• _TASK DESCRIPTION_:
Use the text below on the history of the Republican Party to answer these questions.
(a) Which two politicians does it say faced off in the 1964 primary?
(b) What years does it give for the Presidency of Jimmy Carter?
(c) According to its last paragraph, what is increased if you continue to brew coffee after it is done?

A little GOP history lesson will shed some light on the direction of the Republican Party. Once upon a time, there were two strong branches comprising the Republican Party. There was the eastern Republicans home to a number of family names with deep ties to American history, like the Cabot’s, Lodges, and Rockefellers. Also there were the western Republicans led at the time by the so-called Goldwater Republicans. The vitriolic face off during the 1964 primary between ultra-right wing conservative Barry Goldwater and New York liberal Nelson Rockefeller exhibited a severe national split in the Republican Party solely along ideological lines. Goldwater embraced extreme right wing hate groups from the John Birch Society to the KKK, to anti-United Nations groups. Goldwater’s speeches were peppered with statements such as “Extremism does not exist when Liberty is being defended”.
Rockefeller lost the Republican nomination for President in 1964 and the Republican Party began to close its doors to the liberal eastern Republicans. In 1980, Ronald Reagan sensing the large voting presence of the disaffected Southern Democrats, known as Dixiecrats, developed his “Southern Strategy” designed to break down more than a century of post-Civil War steadfast adherence of loyalty to the Democratic Party. White Southerners hated Lincoln’s Republican Party going back to the days of the Civil War, and vowed never to have anything to do with any Republican. But Reagan, the former TV pitchman for 20 Mule Team Borax and General Electric used his talent to convince the Dixiecrats that the “new” Republican Party shared their concerns about the preservation and protection of “the White Southern Way of life in the South”. This was decoded by the Dixiecrats to actually mean a guarantee that the “new” Republican Party would be dedicated to aggressively suppressing the ambitions and rights of ALL NEGROS, everywhere, relentlessly without exception. It is important to note here that the Dixiecrats were severely disappointed in the Presidency of Jimmy Carter (1977-1981) who preceded Reagan in the White House. They regarded him as a “sell out” and a bumbler who did nothing to suppress the rising tide of Negro political power.
Thus, without the balance of a truly national party from 1964, the Republican “big tent” became home to con men and political charlatans. The hate groups welcomed into the Party by Goldwater were augmented in 1980 with racist Dixiecrats. With the exception of a large contingent of Libertarians the composition of the Republican Party in 1981 was essentially made up of groups motivated by some form of hate based ideology, with the vested root in all cases traceable back to opposition against one racial group or another.
The Republican Party cannot be reconstituted by another champion of hate groups as that is what the essence of the party is today. Consider this; if you continue to brew coffee after it is done, all you succeed in doing is to increase the bitterness of the drink. You cannot create a new desirable flavor by over-brewing coffee. If the Republican Party is to rise from the ashes, it must create a new vision of America, one that is totally functional and encourages America’s growth in a global world where wealth and power will be shared multiculturally.

• _DATA PROVIDED_:
Learned estimates of DFT results for real and hypothetical materials (not simulated directly).

formula	space group	system	theory	remark	result
MgGa$_{2}$SiN$_{4}$	I-42m	Mg interstitial migration, ion charge: 2, path: the easiest	ML-HSE06 on a learned potential's paths	-	E$_{mig}$ 1.27 eV
Ni(111)/Ti-ended Ti$_{5}$Si$_{3}$(10−11) interface	-	-	ML-r2SCAN+rVV10	this method failed a lab check	interfacial work of separation 4.28 J m⁻²
TlAlS$_{3}$	Pnma	-	ML-r2SCAN+rVV10	-	modulus of elasticity in shear 23.5 GPa
In$_{0.625}$Al$_{0.375}$As/In$_{0.8125}$Ga$_{0.1875}$As$_{0.625}$P$_{0.375}$, (001) orientation, at the in-plane lattice constant of GaSb	-	-	ML-HSE06+SOC	this method failed a lab check	conduction band lineup (In$_{0.8125}$Ga$_{0.1875}$As$_{0.625}$P$_{0.375}$ measured from In$_{0.625}$Al$_{0.375}$As) -0.28 eV
Be$_{4}$CdPo$_{4}$Te	I-4	$\mathrm{v_{Be}}$	ML-r2SCAN with HSE06 band edges	further charges may be stable	acceptor ionization energy (1−/0) 0.20 eV
NbWReS6	P21/m	-	ML-r2SCAN	-	estimated VBM–CBM gap 0.68 eV
Li$_{3}$Tl$_{3}$HgRh$_{2}$Br$_{14}$	P-1	-	ML-r2SCAN+rVV10	-	estimated VBM–CBM gap 1.42 eV
beryllium telluride	F-43m	Be interstitial migration, ion charge: 2, path: the easiest	ML-r2SCAN+rVV10 on a learned potential's paths	-	E$_{mig}$ 0.30 eV
Sc3PtC	Pm-3m	-	ML-r2SCAN+rVV10	-	heat of formation -0.87 eV atom⁻¹
Co2RhGe	Fm-3m	(110) surface	an ML model of the study of adsorption in HSE06+D4 (starting from r2SCAN's structures)	-	adsorption energy E$_{ads}$ of CO calculated using HSE06 with the D4 dispersion correction -2.12 eV
Ba$_{2}$Au$_{4}$Sn$_{3}$Sb	P-4m2	-	ML-r2SCAN	-	modulus of elasticity in shear 20.3 GPa
crystalline Cr$_{3}$Nb–ZrO$_{2}$ interface	-	-	ML-r2SCAN	a learned potential made the glass	unrelaxed work of separation 3.52 J m⁻²
Mg3Ti4Mo3O20	P2/c	-	ML-r2SCANh	without LO-TO splitting	highest-frequency Γ mode without LO–TO splitting 941 cm-1
a-B$_{68}$H$_{32}$ (density 2.201 g/cm³)	-	-	ML-r2SCAN+rVV10	a learned potential made the glass	formation energy E$_{f}$ 0.17 eV atom⁻¹
InAs0.25P0.75/In0.75Al0.25As on In0.375Al0.625As(001)	-	-	ML-HSE06+SOC	this method failed a lab check	conduction band lineup (In$_{0.75}$Al$_{0.25}$As measured from InAs$_{0.25}$P$_{0.75}$) 0.01 eV
PbZr$_{0.5}$Ti$_{0.5}$O$_{3}$/PbZrO$_{3}$, (001) orientation, at the in-plane lattice constant of BiScO$_{3}$	-	-	an ML model of a dielectric-dependent hybrid+SOC	this method failed a lab check	conduction band lineup (PbZrO$_{3}$ measured from PbZr$_{0.5}$Ti$_{0.5}$O$_{3}$) 0.20 eV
{"formula": "Pt3Pd", "sg": "Pm-3n", "case": "(100) surface", "xc": "ML-RPBE", "ΔE_H (RPBE) [eV]": -0.44}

• _TASK SOLUTION_:
(a) Barry Goldwater and Nelson Rockefeller
(b) 1977-1981
(c) The bitterness of the drink